Flight Attendants Unveil NPS Scores
It’s tough to work in the airline industry these days. Between staffing shortages, disgruntled and rude passengers and trouble reaching the crew scheduling desk, many employees are at the end of their rope. United Airlines flight attendants are taking matters into their own hands with the new FPS: Flight Attendant Promoter Score.
Every week, the Association of Flight Attendants union will survey flight attendants with five questions about the work environment and management on a scale from 0 (strongly disappointed) to 10 (highly satisfied). Questions include if the flight attendants feel supported by management, if their scheduling is timely and if they feel their contributions to the airline are valued. They’ll then share that number with United Airlines management to reflect their real-time thoughts on the company. The goal is to hold United accountable for how it says it will treat employees.
Along with the announcement of the new metric came the results of the first week’s FPS survey. And it doesn’t look good for United Airlines management. Flight attendants gave the company a negative 95%, meaning that for every 2.5 flight attendants who scored the company a 9 or 10, 97.5 rated it a 0-6.
Employees Are Valuable Customers
The FPS score might not be indicative of every United Airlines flight attendant’s views, but the scores cast a negative light on the company and how it treats its employees.
The link between employee experience and customer experience is unignorable. Multiple studies have shown that companies with a strong employee experience have better customer experience scores, which leads to higher revenue. Engaged, empowered employees naturally provide better customer experiences.

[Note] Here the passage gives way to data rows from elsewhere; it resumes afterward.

[r2SCAN] orthorhombic La3Al2 (Immm, No. 71): volume = 29 Å3/atom
[r2SCAN+rVV10] tetragonal Rb2Bi2O5 (P4/mmm, No. 123): mass density = 6.87 g/cm³, decomposition energy ΔEd (compound minus competing phases) = 57 meV per atom, cohesive energy = 3.68 eV per atom, Fermi-level density of states = 0.12 per eV per atom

First-principles data

| Formula | Space group | Case | Functional | Result |
|---|---|---|---|---|
| hexagonal YPtSb (yttrium platinum antimonide) | P63mc | without spin polarization | GGA-PBE | calculated density 9.42 g/cm³; E_coh 5.31 eV per atom; D(E_F) 0.01 per eV per atom |
| CaBe2N2 | I4/mcm | - | HSE06 | calculated band gap E_g 3.71 eV |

Calculated properties

* Sr2ZnSbAs (space group Cmc21, #36): r2SCAN cell volume per atom 30.2 Å³ per atom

Calculated properties

DFT-PBE run on CsCl-type FeAl, (001) biaxial strain, ε = +2.4% finished: density of states within about 0.2 eV of the Fermi level = 1.159 states/eV per atom, mean Fermi velocity = 2.879 10⁵ m/s, spin polarisation near the Fermi level = -76.89 %, largest spin moment on one atom = 0.769 μB, energy relative to the unstrained cell = 10.19 meV/atom, mean in-plane stress, positive in tension = 5.289 GPa [observed: unstrained FeAl (Pm-3m): ordered moment = 0 μB (for Fe)]
DFT-PBEsol run on HfNbN2 (P-6m2) finished: density of states within about 0.2 eV of the Fermi level = 0.337 states/eV per atom
DFT-r2SCAN run on Cu4 Pt1 (R-3m), (0001) biaxial strain, ε = +1% finished: density of states within about 0.2 eV of the Fermi level = 0.328 states/eV per atom, energy relative to the unstrained cell = 2.625 meV/atom, mean in-plane stress, positive in tension = 3.380 GPa
DFT (LDA) run on AlBAsSb (R3m) finished: density of states within about 0.2 eV of the Fermi level = 0.314 states/eV per atom
WC run on Ta1 Ti1 W2 (Pmmm) finished: density of states within about 0.2 eV of the Fermi level = 1.229 states/eV per atom, mean Fermi velocity = 4.487 10⁵ m/s
DFT-PBE run on Ge1 Mo1 Pd1 (P-62m), (10-10) biaxial strain, ε = +3% finished: density of states within about 0.2 eV of the Fermi level = 0.852 states/eV per atom, energy relative to the unstrained cell = 19.94 meV/atom, mean in-plane stress, positive in tension = 6.665 GPa
TPSS run on NdVO3 (Pm-3m) finished: density of states within about 0.2 eV of the Fermi level = 1.556 states/eV per atom, spin polarisation near the Fermi level = 85.64 %, largest spin moment on one atom = 3.115 μB
AM05 run on Cu1 Zn4 (C2/m), +3% strain along [100], no Poisson relaxation finished: density of states within about 0.2 eV of the Fermi level = 0.185 states/eV per atom
optB86b-vdW run on Ru2CuAl6 (C2/m), at 2.5 GPa finished: density of states within about 0.2 eV of the Fermi level = 0.214 states/eV per atom
PW91 run on Cu3 Ni1 (R-3m), (0001) biaxial strain, ε = +1% finished: density of states within about 0.2 eV of the Fermi level = 0.533 states/eV per atom, mean Fermi velocity = 5.327 10⁵ m/s
optB88-vdW run on Hf3 N4 Ti1 (Pm-3m) finished: density of states within about 0.2 eV of the Fermi level = 0.375 states/eV per atom
DFT-PBEsol run on breithauptite (NiSb) (P63/mmc), +2% biaxial strain in the (0001) plane, other dimensions held finished: density of states within about 0.2 eV of the Fermi level = 0.573 states/eV per atom, mean Fermi velocity = 5.661 10⁵ m/s, energy relative to the unstrained cell = 11.50 meV/atom, mean in-plane stress, positive in tension = 5.282 GPa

Computed values

compound	symmetry	system	theory	heat of formation [eV atom⁻¹]
orthorhombic Ti2TaMn3Ge3	Amm2, #38	-	PBEsol	-0.5
InThMo2N5	P4/mmm	-	r2SCAN	-0.6
Ni5PtO8	Immm	-	r²SCAN+U	-1.0
orthorhombic VCo3Be2	Pmma, #51	-	r2SCAN	-0.2
monoclinic Ca3Hf2Ge	Pm, #6	-	r2SCAN	-0.3
cubic KTlGe2Te3	P2_13, #198	-	r²SCAN+rVV10	-0.3
rhombohedral HfTa2W4	R-3m, #166	-	r2SCAN	-0.1
MgTaO3	P-1	no spin	r2SCAN	-2.9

formula, space group, system, measured, method, remark, result
Al5Ru, No. 123, -, -, DFT (LDA), -, density of states within about 0.2 eV of the Fermi level 0.308 states/eV per atom
MgSiO3 post-perovskite, No. 63, under uniaxial strain of +2% in the [010] direction, "unstrained MgSiO3 (enstatite, Pbca): band gap = 8.8 eV (300 K, normal-incidence specular reflectance)", AM05, -, calculated band gap 4.9 eV
AgCuSr, No. 187, -, -, DFT (r2SCAN), -, "density of states within about 0.2 eV of the Fermi level 0.391 states/eV per atom; Drude plasma energy (mean over directions) 5.269 eV; Drude plasma energy (in the basal plane) 5.691 eV; Drude plasma energy (along c) 4.302 eV; resistivity times mean free path, ρλ (mean over directions) 15.35 10⁻¹⁶ Ω m²; resistivity times mean free path, ρλ (in the basal plane) 13.38 10⁻¹⁶ Ω m²"
Sn2Si3C4Ge, No. 160, P = 1.5 GPa, -, HSEsol, -, density of states within about 0.2 eV of the Fermi level 0.085 states/eV per atom
PdFe4Hf, No. 216, -, -, MACE-MPA-0 (machine-learned potential), -, volume 14 Å³/atom
Ti2SrC2, No. 139, -, -, SCAN, doubtful: it includes the strain energy of another functional's geometry, formation energy -0.3 eV/atom
Al3MgBa, No. 119, -, -, DFT (r2SCAN), -, lattice constant a 4.626 Å; lattice constant c 11.78 Å; density 3.195 g/cm³; mean distance to the nearest neighbour 2.910 Å; shortest distance from Ba to its first shell of neighbours 3.537 Å; longest distance from Ba to its first shell of neighbours 3.745 Å
KCsBrI, No. 160, "+2% strain along the [0001] axis, no transverse cell relaxation", -, hybrid DFT (HSE06), -, calculated band gap 4.7 eV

First-principles data

MnGa2Al6 (space group P-62m), P-62m order with 67% unlike pairs by DFT-HSE06 (remark: not the ground state; doubtful: it includes the strain energy of another functional's geometry) => heat of formation 0.24 eV/atom
monoclinic Al$_{3}$GaInSb$_{7}$Y$_{2}$ (space group No. 8) by DFT-PBEsol => heat of formation -0.23 eV/atom
tetragonal titanium iron palladium antimonide (Ti$_{2}$FePdSb$_{2}$) (space group No. 122), external pressure of 2.5 GPa by DFT-HSE06 => calculated electronic band gap 1.16 eV
orthorhombic tungsten dioxide (space group No. 61) by DFT-PBEsol => V/N 11.0 Å^3/atom [experiment: WO2 (P21/c): volume = 11.09 Å³/atom (diffraction)]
DFT results

Formula  Symmetry  System  Theory  Remark  Result
Ti7Nb3  -  (100) film, about 13 Å thick (on the ordered crystal's own axes)  LDA  -  density of states within about 0.2 eV of the Fermi energy 1.642 states/eV per atom
Co3 Ni1 S4 Se4  C2/m  -  LDA  doubtful: it includes the strain energy of another functional's geometry  Co3NiSe8–Co3NiS8 mixing energy (C2/m endmembers as reference) -0.382 meV per atom
ordered Ba0.25Sr0.75PdTe  C2  -  MACE-MPA-0 (machine-learned potential)  -  average volume per atom 28.9 Å³/atom
C1 Sb3 Zr5  P63/mcm  Ti_Zr (17-fold site), 1 in 20  HSE06  -  density of states within about 0.4 eV of the Fermi energy 0.445 states/eV per atom
F2 Mn1 S2 Sr2  P-4m2  Mn_Sr⁰, 28-atom cell  DD-RSH-CAM  -  calculated maximum bandgap in the neighbourhood of the Fermi energy 3.974 eV; calculated E_LUMO − E_HOMO 3.974 eV; total spin magnetic moment of the cell 5 μB; largest on-site spin moment 4.562 μB
C2 Hf3 N1  P-3m1  -  HSE06  -  calculated bandgap 0.00 eV
Ti-Au-Al compound TiAuAl2  P4/mmm  -  PBEsol+DMFT  -  largest persistent d-electron local moment in the paramagnet 0.173 μB; maximum short-time (τ = 0) d-shell moment 1.667 μB
Mg3CoF8 (magnesium cobalt fluoride)  C2/m  -  MACE-MPA-0 (machine-learned potential)  -  average volume per atom 11.7 Å³/atom
As3 B8 P5  Cm  -  r2SCAN+D4  doubtful: it includes the strain energy of another functional's geometry  BP–BAs mixing energy (P63mc endmembers as reference) 9.643 meV per atom
Co2AlSi2 (cobalt aluminum silicide)  P-3m1  Sb_Co, 1 in 12  HSE06  -  substitution energy E_sub 4.50 eV
Ti2Ru3Sb2 (titanium ruthenium antimonide)  R3m  -  r2SCAN+SOC  -  directionally averaged hole effective mass (harmonic mean) 0.464 m_e
Ag-Cu compound Ag7Cu  P-1  V_Ag⁰ (site 4 of 4), 24-atom cell, Cu-rich  r2SCAN  -  E_form 0.90 eV
Ti12C3ON2  Cmm2  -  MACE-MPA-0 (machine-learned potential)  -  elastic-constant Debye temperature T_D 660.8 K
Mo-Ru-Co compound Mo2Ru3Co3  Amm2  V_Mo⁰ (site 1 of 2), 32-atom cell  r2SCAN  -  density of states within about 0.4 eV of the Fermi energy 1.014 states/eV per atom
Sr-Y-Ga compound SrYGa4  I-4m2  (100)-oriented surface, 6.3 Å film  r2SCAN  -  average nearest-neighbor distance ⟨d_NN⟩ 2.712 Å; height difference between the highest and lowest nuclei in the film 4.755 Å; minimum nearest-neighbour distance 2.459 Å
Hf-Pd-Ga compound HfPd3Ga2  P-3m1  V_Pd⁰ (next to 7 Ga, 1 Hf and 6 Pd), 36-atom cell, from the pure elements  HSE06  doubtful: it includes the strain energy of another functional's geometry  E_form 1.65 eV
cubic Laves phase NbCr2  -  Si_Cr, 1 in 16  r2SCAN  -  density of states within about 0.4 eV of the Fermi energy 0.884 states/eV per atom
Ba-Au-Bi compound BaAu4Bi  F-43m  Sr_Ba, 25% Sr  HSE06  -  density of states within about 0.4 eV of the Fermi energy 0.259 states/eV per atom
BeCdSe2 (beryllium cadmium selenide)  I-42d  (110)-oriented surface, 6.0 Å film  PET-OMat-S (machine-learned potential)  -  γ_surf 0.36 J/m^2
La2PdAs (lanthanum palladium arsenide)  Cmcm  (110)-oriented surface, 8.1 Å film  vdW-DF-cx  -  density of states within about 0.2 eV of the Fermi energy 0.734 states/eV per atom
CrAl5  C2/c  Ga substituting for Al (next to 9 Al and 3 Cr), 1 in 30  r2SCAN  -  density of states within about 0.4 eV of the Fermi energy 0.347 states/eV per atom
SrAgCrSe3 (strontium silver chromium selenide)  P21/m  Pt_Ag, 1 in 4  PBEsol  -  total spin magnetic moment of the cell 11.06 μB; largest on-site spin moment 2.898 μB
Ge1 La2 Ni4 Sb3  P-4m2  Bi_Sb (4-fold site), 1 in 12  r2SCAN+rVV10  -  substitution energy E_sub 0.91 eV
Sc-Co-Ni-Al compound Sc2Co7NiAl2  Pm  far pair  PET-OMat-S (machine-learned potential)  -  pair binding energy (negative = bound) -0.020 eV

First-principles data

When a neutral Ag vacancy in LiAgTa2O6 (R3) (40-atom cell) is calculated with DFT (LDA), the calculated largest energy gap near the Fermi level is 2.454 eV and the calculated HOMO-LUMO gap is 0.000 eV. When O_N in willemite-II trisilicon tetranitride (I4̄3d) (1 in 16) is calculated with DFT (PBEsol), the calculated largest energy gap near the Fermi level is 3.641 eV and the calculated HOMO-LUMO gap is 0.000 eV. In experiments on undoped Si3N4 (amorphous), the band gap is 5.0 eV (approximate value). We ran DFT (r2SCAN) on Y substituting for Zr in HfZrO4 (I41/a) (1 in 4) and found that its calculated largest energy gap near the Fermi level is 4.667 eV and its calculated HOMO-LUMO gap is 0.000 eV. We ran TPSS on Br_S in trigonal Mo₂SSe₃ (P3m1) (1 in 4) and found that its calculated largest energy gap near the Fermi level is 0.527 eV and its calculated HOMO-LUMO gap is 0.000 eV.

Simulation summary

compound  system  method  distance between the central V atom and a coordinating O atom [Å]  smallest O–V–O bond angle [degrees]  maximum O-V-O angle [degrees]
gaseous V(OMe)4⁻  triplet, anion of: tetramethoxovanadium  ωB97X-D3(BJ)  1.888  106  115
First-principles data

- L12 NbRu₃: CHGNet 0.3.0 (machine-learned potential) Hill shear modulus 17.32 GPa, Young's modulus (Voigt–Reuss–Hill average) 50.72 GPa, second-order elastic constant C11 240.6 GPa, second-order elastic constant C12 236.4 GPa, second-order elastic constant C44 48.29 GPa, Poisson's ratio (Voigt–Reuss–Hill average) 0.465
- MoOs₂Al (space group #225): r2SCAN+rVV10 atomic volume 14.2 Å³/atom
- CuBeAs (space group #194): revPBE atomic volume 14.8 Å³/atom
- GeTe (space group #62): rVV10 Hill shear modulus 22.51 GPa, Young's modulus (Voigt–Reuss–Hill average) 53.12 GPa, Poisson's ratio (Voigt–Reuss–Hill average) 0.180; vs lab value: GeTe (R3m): shear modulus 20 GPa (resonant ultrasound spectroscopy at room temperature), Young's modulus 50.9 GPa (resonant ultrasound spectroscopy at room temperature); GeTe (rhombohedral, R3m): Poisson's ratio 0.25 (ceramic, 300 K, derived from ultrasonic sound velocities)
exit-channel complex of the gas-phase Si(CH3)4 + BH3 → SiH(CH3)3 + BH2CH3 ligand exchange, multiplicity = 1 | PBE0-D3(BJ)//ωB97X-D3(BJ) (remark: not checked against measurements) | enthalpy at 298 K with respect to the infinitely separated reactants: -56.7 kJ mol⁻¹
amorphous InGaZnO4 with 6.9 OH/nm², HfCl4 adsorbed on a full inhibitor layer of butanethiol (bound by BuSH + OH* → C4H9S* + H2O; 5.2 per nm²), surface cell area 1.16 nm² | transition-state theory on r²SCAN+rVV10 (remark: not checked against measurements; one patch of a glass that a learned potential made; the slab has a lower form; with estimated vibrations) | log10(k_des/s⁻¹) for molecular desorption at 150 °C: 12.9
(0001)-oriented wurtzite Al0.67Sc0.33N between short-circuited vanadium-terminated VN(111) electrodes, interface with P oriented into the electrode, 8 cation planes in the film, ordered zigzag chains of minority cations, film's in-plane lattice imposed on NaCl-type VN, abrupt monodomain model | r²SCAN+rVV10 (remark: not checked against measurements; an electrode reconstructed) | distance between the film's outermost cation plane and the first electrode plane: 2.48 Å | buckling of the interfacial electrode plane: 0.48 Å | Q_Bader/A of the electrode's nearer half: -0.43 e/nm² | avg. Bader charge, outermost film N: -2.24 e | maximum vertical offset Δz of the film's N from its outermost cations (positive toward the electrode): -0.37 Å
BH2 adsorbed on Mo(110) precovered with 2.9 (CH3)3CN per nm², 1.75 nm² cell | rev-vdW-DF2 (remark: this method missed its lab check on clean surfaces; the clean surface's cell may differ in width) | ΔE_ads relative to the clean surface (positive = weaker adsorption): 0.09 eV
Li2AuIn intermetallic in F-43m, grain-boundary-free, perfectly rough surfaces (p = 0), orientationally averaged | RPBE + a Boltzmann size-effect model (remark: not checked against measurements; its bulk resistivity comes from a calculation that missed its lab check; the phonons aren't converged) | ρ(295 K) of a square wire, w = h = 5 nm: 32.2 micro-ohm cm | ρ(295 K) of a square wire, w = h = 10 nm: 22.0 micro-ohm cm | ρ(295 K) of a square wire, w = h = 20 nm: 16.9 micro-ohm cm | ρ(295 K) of a square wire, w = h = 50 nm: 14.0 micro-ohm cm
beta-Si3N4 in P63/m, Er on Si's site, charge -1 | HSE06 (remark: its small supercell probably lowers the symmetry) | erbium–nitrogen distance for the 2 closest nitrogen neighbors: 2.08 Å | force constant k of the Er–N stretch (2 nearest N atoms): 16.5 eV/Å² | distance between Er and its 3rd closest N neighbor: 2.08 Å | Er–N bond-stretching force constant k (3rd closest N atom): 15.7 eV/Å² | distance between Er and its 4th closest N neighbour: 2.10 Å | Er–N stretching force constant for the 4th nearest N atom: 14.6 eV/Å²
bare Ru(0001), reaction Hf(NMe2)4 → C8H23HfN4* + H* (by C-H scission; Hf(NMe2)4 = tetrakis(dimethylamido)hafnium) at a full inhibitor layer of methoxytrimethylsilane (bound by SiMe3(OMe) → SiC4H11O* + ½ H2; 2.5 per nm²), 1.57 nm² cell | r²SCAN+rVV10 | Bader charge on the reacting Ru atom in the transition state: 0.02 e | Bader charge on the reacting C atom in the transition state: 0.48 e | Bader charge on the reacting H atom in the transition state: -0.17 e
interstitial Ru in amorphous AlN, q = +3, average of the lowest-energy sites of the cells | r2SCAN (remark: a learned potential made the glass; charge or spin leaves the guest in some cells) | Bader charge of Ru: 0.60 e | total magnetization: 1 Bohr magnetons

Harvard Business Review researchers put it this way: “Any organization that has customer-facing employees should realize that they matter immensely to business success. They are not simply a cost to be minimized — as retail, call center and service employees are far too often thought of by executives — but potentially very high impact investments.”
The same researchers found that companies that move from the bottom quartile to the top quartile in employee experience can increase their revenue by more than 50%.
But it’s about more than just the bottom line. Employees are people and valuable customers of your business. Prioritizing their mental health, benefits and personal and professional development builds loyalty, creates strong bonds and is simply the most human thing to do.
As the push for transparency increases, employees are giving themselves a voice. United Airlines flight attendants show that they are willing to take matters into their own hands to make a change and improve their experience. And in doing so, they impact every customer on their planes.